Before proceeding on merit, it may also be pertinent to mention here that learned counsel for the respondents have raised a preliminary objection regarding hearing of the petitions contending that the respondents have challenged the constitutional validity of the provisions of Sec. 3(36) of the Act, defining "whole number" or "total number" and Cl. (3) of R.9 of the Rules, 1974 by filing D.B.C.W.P. No.2879/2001 and as the said petition has been entertained by the Division Bench of this Court, the matter cannot be heard by the Single Bench and it has to be referred to the Division Bench for disposal along with the said petition.

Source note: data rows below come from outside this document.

## CoFe2Si (Fm-3m)
DFT (PBEsol) results
near-Fermi-level density of states (DOS, window half-width ≈ 0.2 eV): 1.167 states/eV per atom
mean carrier speed at the Fermi energy: 2.077 10⁵ m/s
spin polarization near EF: -66.47 %
largest local magnetic moment (spin contribution): 1.666 μB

To fortify the contention, reliance has been placed upon the decision of the Hon'ble Supreme Court in State of U.P. & Ors. vs. Rajesh Kumar Misra (1) wherein the Hon'ble Apex Court has held that connected writ petitions should be clubbed and heard together. In that case, the writ petition had been filed by ad-hoe appointee continuing in service by virtue of interim order of the Court but during selection process, he had been placed below in the merit list and the other persons having higher position in the select list had filed writ petition to make appointment on the basis of the merit list. The Hon'ble Supreme Court held that in such a situation, both the petitions should be heard together and disposed of by a common order.
Similarly, in Government of Andhra Pradesh & Ors. vs. Gudepu Sailoo & Ors. (2) the Hon'ble Apex Court held that when two appeals were filed against a common judgment and two distinct questions were involved, both the appeals should have been heard together.